If a police officer finds mind-altering substances during a search, the people present are often quick to claim that they had no idea those items were there. The officers often arrest someone anyway and may push for their prosecution for possession or even more serious drug offenses.
Often, those accused of a drug offense did not have the substance in their personal possession but were instead close to it. The owner or driver of a vehicle might face charges over drugs found in the trunk, while the tenant on the lease at an apartment could end up arrested for something a party guest brought.
Can the state prosecute an individual for drugs that don’t belong to them?
Prosecutors can build a case around constructive possession
An individual does not need to have a mind-altering substance in their hands or back pocket for the state to prosecute them for possession. Instead, the standard is that prosecutors need to show the individual was aware of the presence of those drugs and had control over them.

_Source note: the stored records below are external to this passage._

0.12545], [1.420558, 4.304777, 24.918227], [1.434111, 4.316865, 32.792547], [1.433793, 4.317154, 40.658862], [4.330798, 4.304715, 24.917495], [4.316836, 4.316731, 32.793137], [4.317271, 4.317136, 40.660133], [4.281351, 4.276752, 0.128628], [-0.000599, -0.000174, 26.906803], [0.000316, -7e-05, 34.764135], [0.001374, 0.001994, 42.634133], [2.8763, 2.875449, 26.889726], [2.874514, 2.875199, 34.76204], [2.873851, 2.87304, 42.626182], [1.441646, 1.440622, 28.8577], [1.438776, 1.438678, 36.727544], [1.442117, 1.441586, 44.592206], [4.309325, 1.440602, 28.858405], [4.312259, 1.438884, 36.726511], [4.308778, 1.442106, 44.588924], [1.44171, 4.310268, 28.857854], [1.438475, 4.311919, 36.727354], [1.441662, 4.308233, 44.587819], [4.309381, 4.310169, 28.85842], [4.311958, 4.312126, 36.72632], [4.308255, 4.308691, 44.584976], [5.751451, -5.7e-05, 22.981838], [5.751083, -7.8e-05, 30.818057], [5.750418, -0.000127, 38.689729], [5.747097, 5.746012, 46.535091], [2.875436, 2.875381, 30.825565], [2.87622, 2.875605, 38.691825], [2.877585, 2.877866, 46.571807], [8.7e-05, -8.8e-05, 24.918585], [-9.5e-05, -7e-05, 32.792791], [-4e-05, -2.9e-05, 40.664512], [2.875625, 2.875408, 24.928252], [2.875405, 2.87543, 32.792791], [2.875331, 2.875183, 40.662768], [2.875299, 2.875425, 0.01594], [-7.5e-05, -9.4e-05, 28.861305], [-0.000133, -9.8e-05, 36.726932], [-0.00043, -0.000507, 44.60044], [2.87556, 2.875417, 28.864293], [2.875367, 2.875402, 36.726932], [2.875338, 2.875274, 44.594252], [2.875569, -7.5e-05, 26.910349], [2.875192, 5.750867, 34.771234], [2.875107, 5.751168, 42.639801], [1e-05, 2.875409, 26.930101], [-0.000131, 2.875357, 34.77108], [0.000106, 2.87488, 42.639793], [2.875569, -9.7e-05, 22.854172], [2.875392, -6.3e-05, 30.820066], [2.875542, -6.3e-05, 38.682631], [2.87526, -0.000732, 46.55157], [6e-06, 2.875418, 30.820871], [-0.000135, 2.875447, 38.682785], [-0.000483, 2.875287, 46.551532]]}}, "run_times": ["r²SCAN relaxation of a strained layer in the DFT code, 4 runs (20 atoms): 20 to 40 s each on 16 vCPUs (AMD EPYC).", "r²SCAN bands and permittivity of a strained layer in the DFT code, 2 runs (20 atoms): 62 to 110 s each on 16 vCPUs (AMD EPYC).", "r²SCAN, HSE06, dielectric-dependent hybrid and spin–orbit levels of a strained layer in the DFT code, 2 runs (20 atoms): 133 to 139 s each on 16 vCPUs (AMD EPYC).", "r²SCAN relaxation of the superlattice (120 atoms): 407 s on 16 vCPUs (AMD EPYC)."]}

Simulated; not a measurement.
{"material": "amorphous SiO₂/largely crystalline HfO₂ with an oxide layer of 50% Al and 50% Mg, at 3.6×10¹⁴ cations/cm²", "family": "thinner and thicker dipole layers between amorphous silica and largely crystalline hafnia", "design": {"dopant": "Mg", "codopant": "Al", "share": 50, "cations": 4}, "added_cations_1e14_per_cm2": {"Al": 1.81, "Mg": 1.81}, "method": "Learned potentials made this structure. NEP89 quenched the two films, and PET-MAD relaxed them, and then, with every mass set to 25 u, melted the middle of the stack at 5000 K, held it at 3200 K for 4.5 ps, cooled it to 1400 K in 9 ps and then to 100 K, and relaxed it. r²SCAN at 500 eV (PAW, Γ point, dipole correction) then relaxed it for up to 12 steps, towards 0.12 eV/Å. Atoms tagged 0 stayed where the potentials put them, and those tagged 2 moved as one body. The undoped stacks' and crystalline oxides' values were calculated beforehand in the DFT code, with the same PAW files. A threshold shift is the vacuum step of a blank, which is the same stack with a layer of HfO₂, less this stack's. The blank's layer has as many cations as this one. What HSE06 adds to the blank is taken from a blank with eight. No cell was tested for whether bonds still join the silica to the hafnia.", "check_against_measurements": "At this dose the method failed its check. With La, Al and Y, mean shifts from the blank were 0.165 V off, where predicting no shift gives 0.166, though the three came out in the measured order. From the stack with no layer, which wasn't the check's zero, they were 0.05 V off. The measured values were interpolated or scaled from other doses, and the other elements and quantities are unchecked at this one. Measured with Al alone, in other stacks: +40 mV for each 10¹⁴/cm² (Suarez-Segovia et al., IEEE Electron Device Letters), and +0.12 V for 0.56 nm of its oxide (Zheng et al., IEEE Transactions on Electron Devices, 2022). Measured with Mg alone, in other stacks: −0.2 V (Ritzenthaler et al., ICICDT 2015) and −0.5 V (Sato et al., VLSI Symposium 2008), both at unknown doses.", "limits": "There is no silicon channel, gate metal or fixed charge, and the layer was put at the interface by hand. The potentials have no explicit long-range electrostatics. PET-MAD's energies favour large dipoles more than r²SCAN's do, so it probably exaggerates differences between layers. The slab's free faces can set its gap. The melt's height is fixed by an assumed volume for each oxide, which the added thickness mostly repeats.", "note": "This is one small glass. Its step scatters from glass to glass by 0.6 to 1.2 V, depending on the layer, so only the mean of many is a prediction. A state's shares are as the DFT code divides it among the atoms, and another division would give other shares.", "zero_of_the_shifts": "The blank only adds HfO₂ to HfO₂, which should shift nothing, yet its vacuum step lies 0.21 ± 0.05 V from that of the stack with no layer, for an unknown cause. So the zero of these shifts is unsure by about that much, and those from the blank were mostly more negative than the measured ones. This layer's mean shift is negative from the blank and positive from the stack with no layer, so the calculation doesn't show which way it moves a threshold.", "threshold_shift_of_all_cells_V": {"mean": -0.054, "standard_error": 0.075, "cells": 126, "mean_from_the_stack_with_no_layer": 0.156}, "r2SCAN": {"vacuum_step_hafnia_less_silica_eV": -1.955, "slab_gap_eV": 3.722, "highest_filled_state_shares": {"Si": 0.03, "O": 0.95, "Hf": 0.0, "Mg": 0.02, "Al": 0.0}, "lowest_empty_state_shares": {"Si": 0.0, "O": 0.4, "Hf": 0.6, "Mg": 0.0, "Al": 0.0}, "threshold_shift_V": 0.016, "largest_force_left_eV_per_angstrom": 0.084, "dopants": {"Al": {"effective_coordination_number": 3.91, "oxygen_bond_angstrom": 1.789, "share_of_its_oxygens_on_Si": 0.71, "share_of_its_oxygens_on_Hf": 0.29}, "Mg": {"effective_coordination_number": 3.81, "oxygen_bond_angstrom": 2.022, "share_of_its_oxygens_on_Si": 0.78, "share_of_its_oxygens_on_Hf": 0.44}}, "Si_O_Si_bridges": 41, "oxygens_on_one_Si": 14, "O_O_bonds": 0}, "structure_from_the_learned_potentials": {"cell_angstrom": [10.5, 10.5, 27.0], "elements": "Si O O Si O O O O O O O O O O Si O O O O Si O Si O Si O O O Si O O Si O Si Si O O O O O Si O O Si Si Si Si Si O O O O O O Si Si O O O Si Si Si Si O O O O O O Si Si O O O O O Hf O O Hf Hf O O O Hf Hf O Hf O Hf O O Hf O O O O O O O O O O Hf Hf O Hf O Hf Hf Hf O O Hf O O O O O O O O Hf O O O O O O Hf O O Hf O Hf Hf O Hf O Hf Hf Hf O O O O Mg Mg O O O Al Al O", "tags": "011000001100101101111111010100100110011011101011111001101100001100000110122221121212221222111222221221211121111121112211121121211222111122212122111111111", "positions_angstrom": [[5.218, 5.362, 7.848], [0.362, 5.622, 9.599], [6.988, 3.091, 9.717], [4.324, 3.213, 5.959], [1.137, 1.319, 5.775], [6.629, 0.207, 5.977], [0.399, 10.289, 7.929], [4.559, 6.758, 7.289], [2.919, 3.35, 10.168], [5.115, 10.048, 13.227], [2.836, 3.386, 5.317], [2.194, 7.564, 6.505], [0.815, 8.62, 10.012], [7.838, 1.337, 8.094], [2.166, 2.267, 9.097], [8.192, 5.418, 9.791], [4.456, 1.588, 6.088], [8.922, 9.279, 9.493], [6.329, 5.68, 14.024], [7.299, 2.307, 15.081], [5.54, 5.341, 9.427], [3.995, 10.198, 9.125], [2.936, 0.895, 8.91], [7.248, 4.691, 13.148], [0.028, 6.51, 5.356], [0.127, 3.732, 14.451], [10.154, 7.907, 7.51], [0.954, 5.795, 11.128], [5.563, 3.87, 5.083], [4.366, 4.037, 7.381], [6.109, 9.881, 14.493], [4.326, 9.26, 6.136], [7.028, 4.199, 5.785], [9.533, 4.907, 8.981], [7.086, 8.672, 14.376], [3.38, 8.829, 8.501], [7.637, 2.713, 5.993], [4.464, 9.995, 10.64], [5.426, 1.705, 11.779], [1.472, 2.885, 6.053], [2.505, 2.7, 12.682], [9.515, 9.536, 12.113], [4.854, 5.654, 14.648], [0.607, 7.782, 6.186], [1.709, 3.04, 11.31], [0.201, 0.11, 6.308], [8.534, 10.093, 10.866], [6.37, 4.551, 11.739], [7.024, 0.751, 14.71], [8.614, 2.296, 16.121], [0.014, 6.801, 12.011], [1.792, 2.91, 7.645], [9.182, 0.542, 5.996], [6.816, 4.628, 10.151], [8.299, 2.19, 9.378], [9.522, 5.233, 7.406], [7.536, 3.215, 13.761], [1.029, 1.962, 10.284], [10.381, 8.952, 8.742], [7.81, 1.194, 6.493], [5.103, 0.162, 6.529], [3.623, 8.076, 7.075], [9.48, 3.276, 9.074], [8.752, 1.186, 10.554], [5.194, 0.178, 8.137], [0.514, 9.245, 5.472], [6.644, 5.122, 7.08], [0.252, 3.848, 5.58], [9.777, 5.136, 5.819], [5.513, 0.134, 11.735], [6.697, 1.847, 17.898], [8.309, 4.967, 5.097], [1.86, 7.389, 16.256], [5.392, 8.48, 20.092], [5.393, 5.761, 19.908], [1.895, 7.016, 21.49], [1.894, 5.762, 19.908], [10.49, 7.122, 17.865], [8.854, 5.973, 17.807], [5.39, 1.76, 21.481], [9.941, 7.694, 14.879], [3.64, 0.467, 21.846], [3.635, 9.804, 18.144], [7.141, 9.598, 20.378], [0.142, 4.353, 20.396], [1.889, 3.235, 20.099], [5.343, 3.332, 17.474], [7.139, 2.908, 21.916], [8.889, 1.76, 21.484], [8.892, 3.239, 20.103], [1.639, 5.704, 13.935], [1.985, 0.983, 17.582], [7.229, 9.863, 18.243], [7.141, 8.162, 21.912], [1.885, 0.512, 19.895], [8.896, 5.767, 19.914], [8.889, 0.513, 19.895], [1.894, 8.482, 20.092], [0.717, 4.253, 11.67], [0.14, 2.907, 21.917], [5.39, 0.509, 19.894], [0.046, 9.846, 18.245], [3.642, 4.35, 20.388], [10.11, 5.817, 14.132], [0.076, 4.574, 18.264], [5.576, 6.324, 17.963], [3.644, 8.164, 21.911], [1.927, 5.952, 17.752], [5.488, 0.275, 17.796], [10.451, 3.397, 16.499], [0.08, 1.834, 17.845], [3.809, 4.606, 18.317], [5.393, 7.014, 21.491], [8.633, 5.399, 12.919], [3.79, 7.249, 17.793], [9.298, 10.045, 16.014], [7.139, 0.466, 21.851], [3.645, 5.719, 21.863], [5.097, 5.38, 16.246], [2.479, 6.242, 11.465], [1.806, 8.555, 12.95], [3.643, 9.599, 20.374], [1.794, 4.637, 16.356], [9.28, 5.173, 16.031], [7.143, 5.719, 21.868], [4.072, 4.398, 13.939], [8.893, 8.485, 20.1], [5.141, 9.787, 15.894], [8.867, 0.624, 17.654], [5.392, 3.234, 20.096], [0.15, 5.72, 21.871], [1.889, 1.76, 21.483], [7.284, 7.18, 17.641], [3.434, 8.609, 16.354], [0.217, 8.661, 16.534], [5.912, 2.906, 15.66], [0.144, 9.601, 20.376], [0.137, 0.466, 21.851], [8.895, 7.017, 21.496], [2.121, 3.739, 14.479], [7.142, 4.353, 20.393], [1.734, 2.22, 15.946], [3.64, 2.908, 21.912], [0.147, 8.163, 21.91], [6.911, 4.618, 18.229], [8.871, 9.198, 14.144], [4.494, 3.26, 12.187], [3.964, 1.809, 17.642], [6.991, 9.976, 11.354], [3.976, 7.046, 14.412], [0.525, 8.533, 11.76], [2.575, 7.012, 13.121], [1.893, 9.935, 16.262]]}, "structure_after_r2SCAN": {"cell_angstrom": [10.5, 10.5, 27.0], "elements": "Si O O Si O O O O O O O O O O Si O O O O Si O Si O Si O O O Si O O Si O Si Si O O O O O Si O O Si Si Si Si Si O O O O O O Si Si O O O Si Si Si Si O O O O O O Si Si O O O O O Hf O O Hf Hf O O O Hf Hf O Hf O Hf O O Hf O O O O O O O O O O Hf Hf O Hf O Hf Hf Hf O O Hf O O O O O O O O Hf O O O O O O Hf O O Hf O Hf Hf O Hf O Hf Hf Hf O O O O Mg Mg O O O Al Al O", "tags": "011000001100101101111111010100100110011011101011111001101100001100000110122221121212221222111222221221211121111121112211121121211222111122212122111111111", "positions_angstrom": [[5.218, 5.362, 7.848], [0.351, 5.636, 9.526], [6.973, 3.12, 9.658], [4.324, 3.213, 5.959], [1.137, 1.319, 5.775], [6.629, 0.207, 5.977], [0.399, 10.289, 7.929], [4.559, 6.758, 7.289], [2.913, 3.322, 10.152], [4.99, 10.062, 13.096], [2.836, 3.386, 5.317], [2.194, 7.564, 6.505], [0.812, 8.626, 10.003], [7.838, 1.337, 8.094], [2.164, 2.247, 9.064], [8.172, 5.441, 9.772], [4.456, 1.588, 6.088], [8.907, 9.296, 9.452], [6.298, 5.633, 13.958], [7.138, 2.277, 14.889], [5.512, 5.366, 9.419], [3.984, 10.196, 9.092], [2.926, 0.884, 8.875], [7.182, 4.659, 13.028], [0.028, 6.51, 5.356], [0.029, 3.727, 14.223], [10.154, 7.907, 7.51], [0.955, 5.818, 11.027], [5.563, 3.87, 5.083], [4.366, 4.037, 7.381], [5.968, 9.84, 14.351], [4.326, 9.26, 6.136], [7.028, 4.199, 5.785], [9.506, 4.914, 8.965], [6.916, 8.612, 14.233], [3.38, 8.829, 8.501], [7.637, 2.713, 5.993], [4.432, 9.965, 10.596], [5.408, 1.717, 11.65], [1.472, 2.885, 6.053], [2.422, 2.591, 12.598], [9.463, 9.538, 12.049], [4.766, 5.638, 14.433], [0.607, 7.782, 6.186], [1.655, 3.009, 11.247], [0.201, 0.11, 6.308], [8.495, 10.111, 10.808], [6.267, 4.541, 11.659], [6.882, 0.706, 14.574], [8.442, 2.289, 15.926], [-0.016, 6.802, 11.914], [1.792, 2.91, 7.645], [9.182, 0.542, 5.996], [6.794, 4.649, 10.106], [8.283, 2.209, 9.359], [9.522, 5.233, 7.406], [7.468, 3.166, 13.585], [0.99, 1.953, 10.208], [10.381, 8.952, 8.742], [7.81, 1.194, 6.493], [5.103, 0.162, 6.529], [3.623, 8.076, 7.075], [9.473, 3.289, 9.088], [8.716, 1.21, 10.55], [5.194, 0.178, 8.137], [0.514, 9.245, 5.472], [6.644, 5.122, 7.08], [0.252, 3.848, 5.58], [9.777, 5.136, 5.819], [5.474, 0.148, 11.642], [6.493, 1.857, 17.643], [8.309, 4.967, 5.097], [1.681, 7.4, 16.003], [5.175, 8.492, 19.82], [5.176, 5.773, 19.636], [1.678, 7.028, 21.217], [1.678, 5.774, 19.636], [10.298, 7.11, 17.592], [8.666, 5.96, 17.525], [5.173, 1.772, 21.209], [9.765, 7.677, 14.661], [3.423, 0.479, 21.574], [3.412, 9.822, 17.883], [6.924, 9.61, 20.106], [-0.074, 4.365, 20.123], [1.672, 3.247, 19.827], [5.147, 3.346, 17.219], [6.922, 2.92, 21.643], [8.672, 1.772, 21.212], [8.675, 3.251, 19.83], [1.569, 5.721, 13.792], [1.815, 0.982, 17.332], [7.018, 9.872, 17.978], [6.924, 8.174, 21.64], [1.668, 0.524, 19.622], [8.679, 5.778, 19.642], [8.672, 0.525, 19.623], [1.677, 8.494, 19.819], [0.733, 4.276, 11.594], [-0.077, 2.919, 21.645], [5.173, 0.521, 19.622], [-0.175, 9.823, 17.994], [3.425, 4.362, 20.116], [10.022, 5.808, 13.921], [-0.161, 4.555, 18.013], [5.391, 6.332, 17.699], [3.427, 8.176, 21.638], [1.766, 5.981, 17.5], [5.285, 0.292, 17.547], [10.292, 3.383, 16.262], [-0.089, 1.807, 17.587], [3.595, 4.625, 18.064], [5.176, 7.026, 21.218], [8.554, 5.359, 12.711], [3.622, 7.272, 17.507], [9.131, 10.053, 15.756], [6.922, 0.478, 21.578], [3.428, 5.731, 21.591], [4.883, 5.309, 16.03], [2.466, 6.283, 11.341], [1.753, 8.56, 12.914], [3.426, 9.611, 20.102], [1.601, 4.648, 16.151], [9.112, 5.142, 15.766], [6.926, 5.731, 21.596], [3.967, 4.438, 13.666], [8.676, 8.497, 19.828], [4.964, 9.763, 15.698], [8.677, 0.62, 17.392], [5.176, 3.246, 19.824], [-0.067, 5.732, 21.599], [1.672, 1.772, 21.21], [7.097, 7.17, 17.369], [3.233, 8.629, 16.073], [0.039, 8.667, 16.283], [5.731, 2.884, 15.407], [-0.073, 9.612, 20.104], [-0.08, 0.478, 21.579], [8.678, 7.029, 21.224], [2.015, 3.744, 14.285], [6.925, 4.365, 20.121], [1.608, 2.245, 15.741], [3.423, 2.92, 21.64], [-0.07, 8.175, 21.638], [6.716, 4.622, 17.974], [8.683, 9.17, 13.949], [4.406, 3.263, 11.956], [3.777, 1.823, 17.392], [6.957, 9.978, 11.306], [3.927, 7.056, 14.234], [0.478, 8.552, 11.729], [2.526, 7.016, 12.995], [1.697, 9.957, 15.993]]}, "run_times": ["melt and quench of 2 cells with the learned potential PET-MAD, 64 runs (153 atoms): 1,910 to 5,342 s each on 4 vCPUs (AMD EPYC, Intel Xeon).", "r²SCAN relaxation, 128 runs (153 atoms): 105 to 599 s each on 16 vCPUs (AMD EPYC, Intel Xeon).", "HSE06 single point, 3 runs (153 atoms): 315 to 392 s each on 16 vCPUs (AMD EPYC)."]}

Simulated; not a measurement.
{"formula": "Cs4Mg3F10", "space_group": "Cmce", "property": "relaxed structure and formation energy", "method": {"name": "r²SCAN", "program": "dft", "known_error": "On oxides and halides in our tests, it missed measured formation enthalpies by 0.07 eV per atom and volumes by 1% on average. Its competing phases and elements may have used one too. Put on one zero, their energies agreed within 0.13 meV per atom in nine of ten, but about one magnetic run in fifty ended in another state."}, "notes": ["A learned potential took the relaxation's first steps, and DFT finished it. No distortion of lower symmetry was looked for, except any that an order of spins or orbitals brings, so the crystal may be unstable against one.", "The hull is built from a list of measured and predicted phases of these elements, in the same method. Most of those were relaxed by a learned potential and then loosely by DFT, which in a few left the potential's cell as it was.", "A label such as Cs1 counts that element's sites, in the structure's order.", "The formation energy is relative to bcc Cs, hcp Mg and F₂ molecules.", "Our list of phases has no other structure of this formula, so none was compared.", "The gap of a halide in r²SCAN is typically 25 to 35% too narrow, by our tests."], "values": {"formation_energy_eV_per_atom": -3.444, "energy_above_hull_meV_per_atom": 0, "cohesive_energy_eV_per_atom": 4.42, "band_gap_eV": 7.36, "gap_is_direct": false, "least_direct_gap_eV": 7.38, "density_g_per_cm3": 4.34, "volume_Å3_per_atom": 17.88, "magnetic_order": "none", "dimensions_of_bonding": 3, "is_polar": false, "nearest_neighbours_Å": {"Mg–F": 1.91, "Cs–F": 2.93}, "neighbours": {"Cs1": "10 F at 2.93 to 3.18 Å", "Cs2": "11 F at 3.04 to 3.48 Å", "Mg1": "6 F at 1.98 Å [MgF₆ octahedron, angles 81 to 99°]", "Mg2": "6 F at 1.91 to 2.08 Å [MgF₆ octahedron, angles 77 to 101°]", "F1": "2 Mg at 1.99 Å (174° apart) and 4 Cs (2 at 3.18 and 2 at 3.25 Å)", "F2 and F4": "2 Mg at 1.98 to 2.08 Å (85° apart) and 4 Cs at 3.00 to 3.24 Å", "F3": "1 Mg at 1.91 Å and 5 Cs at 2.93 to 3.48 Å"}, "shortest_distances_of_other_pairs_Å": {"Mg–Mg": 2.73, "Cs–Mg": 3.68}, "lowest_mixture_of_other_formulas": [{"formula": "Cs7Mg6F19", "space_group": "C2/m", "share_of_atoms": 0.672, "formation_energy_eV_per_atom": -3.472, "structure_is_by_analogy": true}, {"formula": "Cs7Mg4F15", "space_group": "P2_1/c", "share_of_atoms": 0.328, "formation_energy_eV_per_atom": -3.38, "structure_is_by_analogy": true}], "energy_above_that_mixture_meV_per_atom": -2}, "measured": ["Measured at 293 K: a = 6.143 Å, b = 14.576 Å and c = 13.650 Å (European Journal of Solid State and Inorganic Chemistry 29, 679, 1992; COD 4030439). The relaxed volume is 0.5% smaller. In the measured cell, the relaxed fractional coordinates put every atom within 0.02 Å of its measured place.", "Measured: volume 17.97 Å³/atom (293 K, diffraction)."], "structure": {"cell": {"a": 6.127, "b": 14.559, "c": 13.628}, "sites": [["Cs", "8f", 0, 0.0509, 0.3612], ["Cs", "8f", 0, 0.246, 0.1071], ["Mg", "4a", 0, 0, 0], ["Mg", "8f", 0, 0.1166, 0.8427], ["F", "8e", 0.25, 0.3902, 0.25], ["F", "8f", 0, 0.0257, 0.1428], ["F", "8f", 0, 0.2478, 0.8518], ["F", "16g", 0.2101, 0.0962, 0.96]], "relaxed_in": "r²SCAN", "before_relaxation": {"source": "a measured one from the Crystallography Open Database", "space_group": "Cmce", "cell": {"a": 6.143, "b": 14.576, "c": 13.65}, "sites": [["Cs", "8f", 0, 0.0519, 0.3612], ["Cs", "8f", 0, 0.2458, 0.1062], ["Mg", "4a", 0, 0, 0], ["Mg", "8f", 0, 0.117, 0.8421], ["F", "8e", 0.25, 0.3902, 0.25], ["F", "8f", 0, 0.026, 0.1425], ["F", "8f", 0, 0.2473, 0.8515], ["F", "16g", 0.2099, 0.096, 0.9599]]}}, "notes_on_the_results": {"notes": ["Through its 6 F, Mg1 shares faces with 2 Mg. Through its 6 F, Mg2 shares a face with 1 Mg, and corners with 2 Mg (Mg–F–Mg 174°). That count leaves out Cs.", "The relaxed crystal is itself among the listed phases, one from the Materials Project, and the Materials Project or the COD lists a sample in its space group.", "No moments survive from a start with parallel spins.", "The band gap is indirect, from the zone-boundary point k = (0, 1, 0) to Γ. The least direct gap lies at Γ. Here k is in the reciprocal axes of the conventional cell."]}, "run_times": {"relaxation_and_ground_state": ["The learned potential PET-MAD, first guess at the structure, which DFT may not use (34 atoms): 14 s on 4 vCPUs (AMD EPYC).", "r²SCAN single point (34 atoms, 16 k-points, spin-polarised): 38 s on 4 vCPUs (AMD EPYC).", "r²SCAN single point (34 atoms, 80 k-points): 15 s on 16 vCPUs (AMD EPYC).", "r²SCAN relaxation (34 atoms, 16 k-points, 4 steps): 14 s on 16 vCPUs (AMD EPYC).", "r²SCAN single point with band energies, 2 runs (34 atoms, 16 k-points): 16 s (bands at 18 k-points) and 25 s (bands at 56 k-points) on 16 vCPUs (AMD EPYC).", "Together these used 22 vCPU-minutes."]}}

Those two elements lead to claims of constructive possession and allow for someone’s prosecution even if the drugs didn’t technically belong to them. Factors including the difficulty locating the item or a lack of fingerprints connecting the driver to the drugs could help them challenge claims they knew about or had control over the drugs that the police found.
Fighting back against the claim that someone knew about or had control over prohibited substances is a common approach when police find something close to a defendant but not in their physical possession. Learning more about strategies used to fight back against drug charges can help those accused of a possession offense.